On the other hand, when you have a dictator like Qaddafi, who has plenty of oil but is unreliable, it makes sense from an imperial point of view to try to see if you can find a way to replace him with someone more pliable who would be more trustworthy to do the things you want him to do. Therefore, you react differently there.
In cases like, say, Egypt or Tunisia, what comes along is just the traditional game plan. It’s as old as the hills. If there is a dictator whom you support but he’s losing control—
LIKE THE Shah, Suharto, Marcos, and many others.
THERE’S A dozen cases. But it’s always the same. Support him until the end. If he becomes impossible because maybe the army turns against him or whatever, or the business community, if he becomes impossible, shelve him, send him off somewhere, issue dramatic proclamations about your love of democracy, and then try to restore the old regime as much as possible. That’s exactly what’s happening. So you can call it selective if you want—that’s what it’s called—but it seems to me pretty rational imperialism. And all pretty familiar.
IN TERMS of these multiple uprisings throughout the Middle East, there is an embedded assumption in all the commentary that somehow the United States must control what is going on.

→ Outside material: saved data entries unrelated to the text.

In2P3N5 [I-4m2, No. 119], P = 2 GPa by hybrid DFT (HSE06) → lowest zone-center optical phonon frequency (negative if imaginary) -447.2 1/cm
Simulation summary

Calculations on the tetragonal ordered Hf₀.₅Zr₀.₅O₂ (110) surface (I4₁/a, No. 88) (7.1 Å film) with DFT (r2SCAN) yield a theoretical minimum direct band gap of 4.129 eV. With DFT-PBEsol, we obtain for the monoclinic Ge₂BiSbTe₅ (010) surface (Cm, No. 8) (12.1 Å film) a theoretical minimum direct band gap of 0.514 eV. Calculations on a two-dimensional (2D) nanosheet of portlandite (CaH₂O₂) (1 layer) with HSE06@PBE yield a theoretical minimum direct band gap of 5.376 eV. With HSE06@PBE, we obtain for the trigonal ordered Ga₀.₅Al₀.₅N (11-20) surface (P3m1, No. 156) (7.9 Å film) a theoretical minimum direct band gap of 3.287 eV.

Simulation summary

Formula; Symmetry; Theory; Result
Y2Sc3Pd4Si6 (yttrium scandium palladium silicide); Immm, orthorhombic; r²SCAN; "⟨V_Bader⟩(Y) 14.0 Å³; ⟨V_Bader⟩(Sc) 11.7 Å³; ⟨V_Bader⟩(Pd) 21.1 Å³; ⟨V_Bader⟩(Si) 19.4 Å³"
ZnAlF5 (zinc aluminum fluoride); Immm, orthorhombic; r²SCAN; volumetric mass density 3.87 g cm⁻³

Computed values

MACE-MPA-0+D3(BJ) (machine-learned potential) gives monoclinic Al2GaScN4 in P2/m a shear modulus (Hill average) of 138.9 GPa, a Young's modulus (Hill average) of 344.2 GPa, a Poisson's ratio (Hill average) of 0.239, a longitudinal speed of sound in a polycrystal of 9.006 km/s, a transverse speed of sound in a polycrystal of 5.273 km/s and an elastic Debye temperature of 826.6 K.
PET-OMat-S (machine-learned potential) predicts that trigonal GaGeO3 in P-31m has a lowest optical phonon at the zone centre (negative if imaginary) of 148.1 cm⁻¹, a mean lattice thermal conductivity at 300 K of 25.51 W/(m K), a lattice thermal conductivity across the c axis at 300 K of 30.48 W/(m K), a lattice thermal conductivity along the c axis at 300 K of 15.56 W/(m K) and a mean lattice thermal conductivity at 300 K with a single isotope of each element of 26.08 W/(m K).
DFT (LDA) gives AlIn3Sb2Bi2 in Fmm2 (remark: doubtful: it includes the strain energy of another functional's geometry) an energy of mixing from In2SbBi and Al2SbBi in the P-4m2 structure of 2.741 meV/atom.
DFT (PBEsol) gives orthorhombic HgLi2SiSe2Te2 in Fmm2 (sheared by +3.6% between the [010] and [100] axes) (remark: without LO-TO splitting) a highest zone-center phonon of 401 cm⁻¹.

Computed values

Crystal & Space group & Theory & ΔH$_f$ [eV atom⁻¹] & experiment \\
\hline
BiPb$_2$Au$_3$ & P3m1 & r²SCAN & -0.05 & - \\
Na2Nb4O11 & R3c & r²SCAN & -2.81 & - \\
Al$_3$Ni$_2$La & P6/mmm & r²SCAN & -0.59 & - \\
ScLiAs & Pnma & r²SCAN & -1.08 & - \\
Ti4SnN3 & P63/mmc & r²SCAN & -1.55 & - \\
ScLa$_3$ & Pm-3m & r2SCAN+rVV10 & 0.05 & - \\
LaSrLiCl$_6$ & P3 & r2SCAN+rVV10 & -2.71 & - \\
Li3CrO4 & P2/c & r2SCAN+U & -2.10 & - \\
PbYb & P4/mmm & r²SCAN & -0.64 & formation enthalpy = -116.9 kJ/mol, or -0.6058 eV/atom (298 K, Knudsen effusion mass spectrometry) \\
In$_4$Zr$_3$Sc$_5$N$_4$ & P3m1 & r²SCAN & -1.31 & - \\
In$_3$Ti$_9$H$_2$ & R-3m & r²SCAN & -0.28 & - \\
Ru$_2$CaAs$_2$ & I4/mmm & PBEsol & -0.66 & - \\
Zn2SnO4 & P4122 & r²SCAN & -1.73 & - \\
Sc$_2$Pb$_2$O$_5$ & Pbam & r²SCAN & -2.55 & - \\
NbCeSrKO$_6$ & F-43m & r2SCAN+rVV10 & -3.12 & - \\
Cu$_3$LiS$_8$ & C2/m & r²SCAN & -0.31 & - \\
MgGe$_3$Te$_4$ & R3m & r2SCAN+rVV10 & -0.28 & - \\
NaCaCN$_5$ & P2/m & r²SCAN & -0.55 & - \\
In$_2$CdPd$_2$ & P-3m1 & PBEsol & -0.45 & - \\
Al$_3$ZnPt$_2$ & Pn-3m & r2SCAN+rVV10 & -0.78 & - \\
CuNb$_2$N & P6$_3$/mmc & PBE & -0.45 & - \\
K3Be2F7 & C2 & r2SCAN+rVV10 & -3.36 & - \\
Ru$_3$NbC & Pm-3m & r²SCAN & -0.05 & - \\
La3B2N3 & P2/m & PBEsol & -1.17 & - \\
Pd$_2$LaP$_2$ & I4/mmm & optB86b-vdW & -1.03 & - \\
SbPSe$_3$ & Cc & r2SCAN+rVV10 & -0.11 & - \\
Rh$_3$AcB$_2$ & P6/mmm & r²SCAN & -0.63 & - \\
Cu$_3$LiS$_2$ & R3m & HSE06 & -0.56 & - \\
FrBaRhH6 & F-43m & r²SCAN & -0.48 & - \\
CaB2C2 & I4/mcm & HSE06 & -0.35 & - \\
Mg$_2$LiNaAs$_2$ & P4/nmm & r2SCAN+rVV10 & -0.82 & - \\
Al$_2$CeBaO$_6$ & P4/mmm & r²SCAN & -3.33 & - \\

Calculated properties

CdO2Rb2 (space group #139) | MACE-MPA-0 (machine-learned potential) | V/N: 26.3 Å^3/atom
ZnY2GeO6 (space group R-3) | r2SCAN+rVV10 | V/N: 11.0 Å^3/atom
{"compound": "AlBaPdSr", "space_group": "R3m", "method": "HSE12s", "density of states within about 0.4 eV of the Fermi level [states/eV per atom]": 0.789}
{"compound": "AsGaIn3Sb3 (11-20)", "space_group": "R3m", "system": "4.5 Å thin film", "method": "HSE06", "theoretical smallest direct gap [eV]": 1.949}
{"compound": "Bi2Hg13Se9Te6", "space_group": "P1", "system": "two dopants in close proximity", "method": "PET-MAD-S 1.6 (machine-learned potential)", "interaction energy of the pair (negative for attraction) [eV]": 0.347}
{"compound": "ClCsI2Pb", "space_group": "Pmn2_1", "method": "r2SCAN", "volume [Å³/atom]": 42}
{"compound": "perovskite NaO3Os (001)", "system": "10.6 Å thin film", "method": "HSE06", "density of states within about 0.2 eV of the Fermi level [states/eV per atom]": 0.226}
{"compound": "Cd3Zn2S3Te2", "space_group": "Cm", "method": "vdW-DF2", "mean electron mass [m_e]": 0.07}
{"compound": "CoLaP2Pd", "space_group": "P4/nmm", "method": "HSE06", "remark": "doubtful: it includes the strain energy of another functional's geometry", "energy of formation [eV/atom]": -1.1}
{"compound": "N5Zr6", "space_group": "C2/m", "method": "PET-MAD-S 1.6 (machine-learned potential)", "shear modulus (Hill average) [GPa]": 129.7, "Young's modulus (Hill average) [GPa]": 321.4, "Poisson's ratio (Hill average)": 0.239, "longitudinal speed of sound in a polycrystal [km/s]": 7.335, "transverse speed of sound in a polycrystal [km/s]": 4.297, "elastic Debye temperature [K]": 599.2}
Computed values

Crystal, Symmetry, System, Theory, Remark, Electron affinity at the semilocal level [eV], Ionisation potential from a semi-local functional [eV], measured
PbTiSnO6, Pca21, (010) surface, r²SCAN+rVV10, about 0.8 eV less on a face of like energy, 6.38, 8.10, -
orthorhombic AlTi₄Ge₂AsO₁₆, Pmma, (001) surface, r²SCAN+rVV10, -, 5.96, 7.67, -
magnesium aluminum oxide spinel, -, (100) surface, r2SCAN meta-GGA, -, 0.50, 6.73, -
rhombohedral Zn₂Ni(BF₄)₂F₆, R-3, (0001) surface, r²SCAN+rVV10, -, 9.26, 11.17, -
trigonal Si₉C₉F, P3m1, (0001) surface, r²SCAN+rVV10, from the mean of two unlike faces, 6.15, 7.38, -
rhombohedral Ni₅O₈, R-3m, (0001) surface, r²SCAN+U+rVV10, -, 4.72, 5.63, -
Ba2SrBeO4, P-3c1, (0001) surface, r²SCAN+rVV10, -, 0.19, 3.57, -
monoclinic InGa₂AlO₆, C2/c, (110) surface, r²SCAN+rVV10, about 0.6 eV more on a face of like energy, 4.39, 7.14, -
monoclinic Ra₃Mo₂O₉, Cm, (010) surface, r²SCAN+U, a learned potential puts a cut that couldn't be used 0.25 J/m² lower, 2.86, 5.58, -
Bi(TeO3)I, P21/c, (100) surface, r²SCAN+rVV10, -, 3.76, 6.49, -
Na4BaTi2Si10B2O30, P-1, (100) surface, r²SCAN+rVV10, -, 3.01, 7.08, -
trigonal Ga₂Al₄O₉, P-3c1, (0001) surface, r2SCAN meta-GGA, -, 1.15, 6.72, -
WS2, P63/mmc, (0001) surface, r²SCAN+rVV10, -, 4.20, 5.07, "WS2 (R3m): electron affinity 3.62 eV (film, 1 layer, inverse photoemission with UPS), ionisation energy 5.74 eV (film, 1 layer)"
monoclinic ordered Mg₀.₅Zn₀.₅As, P2₁/c, (102) surface, r²SCAN+rVV10, about 0.7 eV less on a face of like energy, 4.36, 5.08, -
monoclinic CsMgScSe₂S, P2₁/m, (001) surface, r²SCAN+rVV10, -, 0.47, 2.80, -
orthorhombic magnesium heptaboride, Imma, (010) surface, r²SCAN+rVV10, from the mean of two faces 0.5 eV apart, 2.90, 4.56, -
orthorhombic mercury(II) iodide nitrate, Pnma, (001) surface, r²SCAN+rVV10, -, 4.09, 6.89, -
cubic ordered ZnTe₀.₇₅Se₀.₂₅, P-43m, (110) surface, r²SCAN+rVV10, -, 3.89, 5.47, -
Lu5Bi3S12, Pm, (20-1) surface, r²SCAN+rVV10, -, 3.72, 5.92, -
Cd5(SH)S4Cl, Pmn21, (010) surface, r²SCAN+rVV10, -, 5.02, 6.64, -
Tl5GaS4, Pmmn, (001) surface, r²SCAN+rVV10, -, 3.79, 4.90, -
orthorhombic vanadium(V) oxide, Pmmn, (001) surface, r²SCAN+rVV10, -, 6.84, 8.95, V2O5 (Pmmn): electron affinity 6.46 eV
tetragonal Sr₄Sm₄Ga₃AlO₁₆, P4mm, (111) surface, r²SCAN+rVV10, about 0.7 eV less on a face of like energy; a learned potential puts a cut that couldn't be used 0.23 J/m² lower; 4f levels left out, 2.87, 5.26, -
cubic TlYSe₂, Fd-3m, (100) surface, r²SCAN+rVV10, -, 3.02, 4.22, -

{"formula": "Al1 Au1 Zr1", "sg": "P63/mmc, hexagonal", "case": "-1.5% uniaxial strain along [11-20]", "xc": "HSE06", "D(E) averaged from about 0.2 eV below to about 0.2 eV above EF [states/eV per atom]": 0.352, "elastic strain energy [meV atom⁻¹]": 2.602, "axial stress under uniaxial loading (tensile positive) [GPa]": -3.279}
{"formula": "Se1 Sn3 Te2", "sg": "P-3m1, trigonal", "xc": "WC", "formation energy [eV atom⁻¹]": -0.38}
{"formula": "GaAlAsSb", "sg": "Pmm2", "xc": "PBEsol", "remark": "doubtful: the gap is so narrow that the bands may be crossed or inverted", "calculated Eg (direct) [eV]": 0.258}
{"formula": "PdAu2Zn2", "sg": "R-3m", "case": "at 3 GPa", "xc": "HSE06", "D(E) averaged from about 0.2 eV below to about 0.2 eV above EF [states/eV per atom]": 0.186}
{"formula": "1T-titanium(IV) telluride", "case": "+4.5% shear strain between [1-100] and [11-20]", "xc": "PBEsol+DMFT", "largest local d moment surviving at long times in the paramagnet [Bohr magnetons]": 0.121, "instantaneous d-shell moment (maximum over sites) [Bohr magnetons]": 1.545, "quasiparticle mass enhancement factor m*/mb": 1.153}
{"formula": "Au2 In2 Pd1", "sg": "P-3m1, trigonal", "xc": "MACE-MPA-0 (machine-learned potential)", "remark": "doubtful: the cell is unstable against strain in DFT", "single-crystal elastic constant C11 [GPa]": 80.12, "single-crystal elastic constant C12 [GPa]": 95.84, "single-crystal elastic constant C13 [GPa]": 49.01, "single-crystal elastic constant C33 [GPa]": 114.6, "single-crystal elastic constant C44 [GPa]": 12.53}
{"formula": "As1 La1 Rh1", "sg": "I41md, tetragonal", "xc": "r2SCAN+SOC", "D(E) averaged from about 0.2 eV below to about 0.2 eV above EF [states/eV per atom]": 0.529}
{"formula": "Co4 Hf1 Rh1", "sg": "F-43m, cubic", "xc": "PBEsol", "wavenumber of the lowest-lying optical phonon at the Brillouin zone centre (negative if imaginary) [1/cm]": 140.2}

First-principles data

Within r²SCAN with HSE06 band edges, a niobium atom occupying a hafnium lattice site in HfV2O7 (hafnium pyrovanadate) in Pa-3 (remark: further charges may be stable) is found to have a unpaired electrons (charge +1) of 0.00 and a unpaired electrons (charge 0) of 1. Within r²SCAN with HSE06 band edges, an aluminum atom occupying a magnesium lattice site in Mg2SnS4 in Pnma (site 4a at 0 0 0) is found to have a unpaired electrons (charge +1) of 0.00, a unpaired electrons (charge 0) of 1 and a unpaired electrons (charge -1) of 0.00.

Q: What does rigid-ion Morse (force field) give for orthorhombic BaSr$_{4}$O$_{5}$ (Immm, #71)?
A: The cell volume per atom is 17.8 Å^3/atom.

Task: estimate the PET-OMat-S (machine-learned potential) result for tetragonal CrRuCuIn (P4mm, #99) (remark: not the ground state).
Answer: cell volume per atom 15.4 Å^3/atom

Task: estimate the PBE result for tetragonal Sr$_{2}$SnBiP$_{2}$ (P4mm, #99).
Answer: cell volume per atom 30.0 Å^3/atom

Task: estimate the r²SCAN result for Al3PSbAs (Cm).
Answer: cell volume per atom 24.1 Å^3/atom

Q: What does AM05 give for orthorhombic W$_{2}$NbVO$_{8}$ (Cmm2, #35) (remark: doubtful)?
A: The cell volume per atom is 10.9 Å^3/atom.

Task: estimate the rigid-ion Morse (force field) result for monoclinic Si$_{2}$GeO$_{6}$ (C2, #5).
Answer: cell volume per atom 13.7 Å^3/atom

Q: What does r²SCAN give for hexagonal ZrScHg$_{6}$ (P$\bar{6}$m2, #187)?
A: The cell volume per atom is 21.3 Å^3/atom.

Task: estimate the SevenNet-0 (machine-learned potential) result for InScAl2O6 (P21/c).
Answer: cell volume per atom 11.2 Å^3/atom

Q: What does PET-OMat-S (machine-learned potential) give for orthorhombic WMoIrCo$_{5}$ (Amm2, #38)?
A: The cell volume per atom is 12.1 Å^3/atom.

Q: What does rigid-ion Morse (force field) give for quartz (SiO$_{2}$) (P3$_{2}$21, #154)?
A: The cell volume per atom is 12.7 Å^3/atom.
Experimentally, SiO2 (P3221) has a volume of 12.56 Å³/atom (298 K, diffraction).

Q: What does PBEsol give for zinc-blende SiGe?
A: The cell volume per atom is 21.2 Å^3/atom.

Q: What does PET-OMat-S (machine-learned potential) give for In2GaAl3P6 (Cm)?
A: The cell volume per atom is 22.6 Å^3/atom.

Task: estimate the RPBE result for Al4PSbAs2 (Pm).
Answer: cell volume per atom 24.9 Å^3/atom

Q: What does PET-OMAD-S (machine-learned potential) give for monoclinic Ta$_{3}$Ge$_{5}$Si (C2, #5)?
A: The cell volume per atom is 15.6 Å^3/atom.

Task: estimate the PET-OMat-S (machine-learned potential) result for Sn (Fm-3m).
Answer: cell volume per atom 28.0 Å^3/atom
As measured, Sn (I41/amd) has a volume of 27.06 Å³/atom (298 K, diffraction).

Task: estimate the GFN1-xTB (tight binding) result for orthorhombic TaW$_{2}$ZrS$_{8}$ (Pmm2, #25) (remark: doubtful: it relaxed to a cell whose proportions differ from the given one's by over 8%).
Answer: cell volume per atom 17.8 Å^3/atom

Task: estimate the r²SCAN result for triclinic Ba$_{4}$HfZr$_{3}$S$_{12}$ (P$\bar{1}$, #2).
Answer: cell volume per atom 25.0 Å^3/atom

Q: What does PBEsol give for cubic PdTe$_{2}$ (Pa$\bar{3}$, #205)?
A: The cell volume per atom is 23.7 Å^3/atom.
Experimentally, PdTe2 (P-3m1) has a volume of 23.90 Å³/atom (113 K, diffraction).

Task: estimate the PBE result for antiperovskite Sr3SnO (Pm-3m).
Answer: cell volume per atom 27.8 Å^3/atom

Q: What does PBE give for SiGeN2O (P21)?
A: The cell volume per atom is 13.2 Å^3/atom.

Q: What does r²SCAN give for monoclinic Hf$_{4}$Zr$_{2}$TiIrSi$_{8}$ (Pm, #6)?
A: The cell volume per atom is 16.4 Å^3/atom.

Q: What does LDA give for tetragonal K$_{2}$NaScF$_{6}$ (P4/mmm, #123)?
A: The cell volume per atom is 13.9 Å^3/atom.
Experimentally, K2NaScF6 (Fm-3m) has a volume of 15.20 Å³/atom (diffraction).

Task: estimate the PET-MAD-S 1.6+D3(BJ) (machine-learned potential) result for tetragonal Bi$_{2}$O$_{2}$Se (I4/mmm, #139).
Answer: cell volume per atom 18.2 Å^3/atom
As measured, it has a volume of 18.49 Å³/atom (diffraction).

Q: What does SevenNet-l3i5 (machine-learned potential) give for rock-salt CaSe (Fm$\bar{3}$m, #225)?
A: The cell volume per atom is 26.6 Å^3/atom.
tetragonal KMgP [P4/nmm]
functional: PBEsol
mean atomic volume: 24 Å³ per atom

cubic ordered PtSi$_{0.5}$Ge$_{1.5}$ [Pn$\bar{3}$m]
functional: rMS-RPBEl
mean atomic volume: 18 Å³ per atom

LuAl2GaN4 [Pmm2]
functional: PET-MAD-S 1.6 (machine-learned potential)
mean atomic volume: 12 Å³ per atom

triclinic Ag$_{2}$InGaSeTe$_{3}$ [P1]
functional: PBEsol
mean atomic volume: 30 Å³ per atom

trigonal Ag$_{2}$In$_{3}$ [P$\bar{3}$m1]
functional: rev-vdW-DF2
mean atomic volume: 24 Å³ per atom

NbIr [P4/mmm], -1% uniaxial strain along [100]
functional: LDA
mean atomic volume: 15 Å³ per atom
experiment: unstrained NbIr (P4/mmm): volume 15.68 Å³/atom (diffraction)

tetragonal YTiN [P4/nmm]
functional: r2SCAN
mean atomic volume: 16 Å³ per atom

tetragonal Ba$_{3}$BeN$_{2}$O [P4/mmm]
functional: LAK
mean atomic volume: 21 Å³ per atom

orthorhombic ordered V$_{3}$Mo$_{1.5}$W$_{0.5}$ [Amm2]
functional: HSEsol
mean atomic volume: 14 Å³ per atom

monoclinic KBrF$_{2}$ [C2/m]
functional: PBEsol
mean atomic volume: 24 Å³ per atom

tetragonal GeSi$_{2}$ [I$\bar{4}$m2], (001) in-plane biaxial strain of -2%
functional: Tersoff (force field)
mean atomic volume: 20 Å³ per atom

monoclinic Ba$_{2}$MgB$_{2}$O$_{6}$ [C2/m]
functional: r2SCAN+D3(BJ)-ATM
mean atomic volume: 12 Å³ per atom
experiment: Ba2MgB2O6 (R-3m): volume 12.38 Å³/atom (diffraction)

Simulation summary

Calculations on TaFeCoSi in F-43m, cubic with PBEsol (remark: without LO-TO splitting) yield a top zone-centre optical mode of 291 1/cm.

With HSE06, we obtain for xenotime-type GdAsO4 (remark: without LO-TO splitting) a top zone-centre optical mode of 894 1/cm. In experiments on it, the highest zone-centre phonon is 887 cm⁻¹ (polarised Raman).

Calculations on InS in Pnnm with r²SCAN+D3(BJ) (remark: without LO-TO splitting) yield a top zone-centre optical mode of 338 1/cm. In experiments on it, the highest zone-centre phonon is 317.6 cm⁻¹ (single crystal, 300 K, Raman scattering).

Calculations on Ag2ZnSnS4 in I-42m (+0.5% biaxial strain in the (110) plane) with HSE06 (remark: without LO-TO splitting) yield a top zone-centre optical mode of 343 1/cm.

Calculations on FeGa in Pm-3m, cubic with HSE06 (remark: doubtful: the run may have ended in a false, metastable or unconverged electronic or spin state; without LO-TO splitting) yield a top zone-centre optical mode of 158 1/cm.

With r²SCAN, we obtain for IrNi5 in Cmmm, orthorhombic (-0.75% (010) biaxial strain) (remark: without LO-TO splitting) a top zone-centre optical mode of 281 1/cm.

With r²SCAN, we obtain for NaRa2O6Br in Fm-3m, cubic (-1.5% biaxial (001) strain at constant perpendicular cell length) (remark: without LO-TO splitting) a top zone-centre optical mode of 640 1/cm.

With GAM, we obtain for LiFeF6 in P312 (remark: without LO-TO splitting) a top zone-centre optical mode of 595 1/cm.

Calculations on Li2Al2SeS3 in C2, monoclinic with HSE06 (remark: without LO-TO splitting) yield a top zone-centre optical mode of 438 1/cm.

Calculations on Zr2TiNi in P4/mmm with SOGGA (remark: without LO-TO splitting) yield a top zone-centre optical mode of 254 1/cm.

With PBEsol, we obtain for In2GaN3 in I-4m2 (remark: without LO-TO splitting) a top zone-centre optical mode of 608 1/cm.

With PET-OMat-S (machine-learned potential), we obtain for ZnCd3SSe2Te in Cm (+1% uniaxial strain along [010]) (remark: without LO-TO splitting) a top zone-centre optical mode of 249 1/cm.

{"compound": "monoclinic Sc₄SbTe₄", "space_group": "C2/m", "method": "r2SCAN+rVV10", "remark": "metallic, and in good metals electrons carry most of the heat", "Pugh ratio (K/G)": 1.47, "longitudinal acoustic velocity [km s⁻¹]": 4.24, "sound velocity v_T (shear mode) [km s⁻¹]": 2.54, "mean sound speed [km s⁻¹]": 2.81, "Debye characteristic temperature [K]": 277, "glass limit of κ_lat [W/m·K]": 0.57}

OH, YES. That’s sometimes said very frankly. The Wall Street Journal, which tends to be franker about such things, its main political commentator, Gerald Seib, said straight out, “The problem is, we haven’t yet learned how to control these new forces.” The implication: we’d better find out a way to control them. And that goes way back. That goes back sixty years to Roosevelt’s planners and advisers. Adolf Berle, one of the leading liberal advisers for many presidents, wrote in, it must have been the late 1940s, that—
WASN’T HE part of FDR’s brain trust?
YES, AND then went on to remain kind of a major figure in the liberal political system. He said straight out, “If we can control Middle East energy, that will provide us with substantial control of the world.” That’s no small thing.
THE WORLD Social Forum declared that, “Another World is Possible.” Might these uprisings in some of the most repressive and tyrannical states in the Middle East indicate that in fact another world is possible?
YES. WHATEVER the outcome in the Arab world, it’s really of historic importance. I can’t really think of a series of events like this. There are major efforts to try to control and restrain them. Even if they work, there’s going to be a legacy of success and dedication that is going to be a basis for going on. I think they’re extremely important, and we don’t know where they’re going to go. We shouldn’t just watch. We should be doing what we can to help them.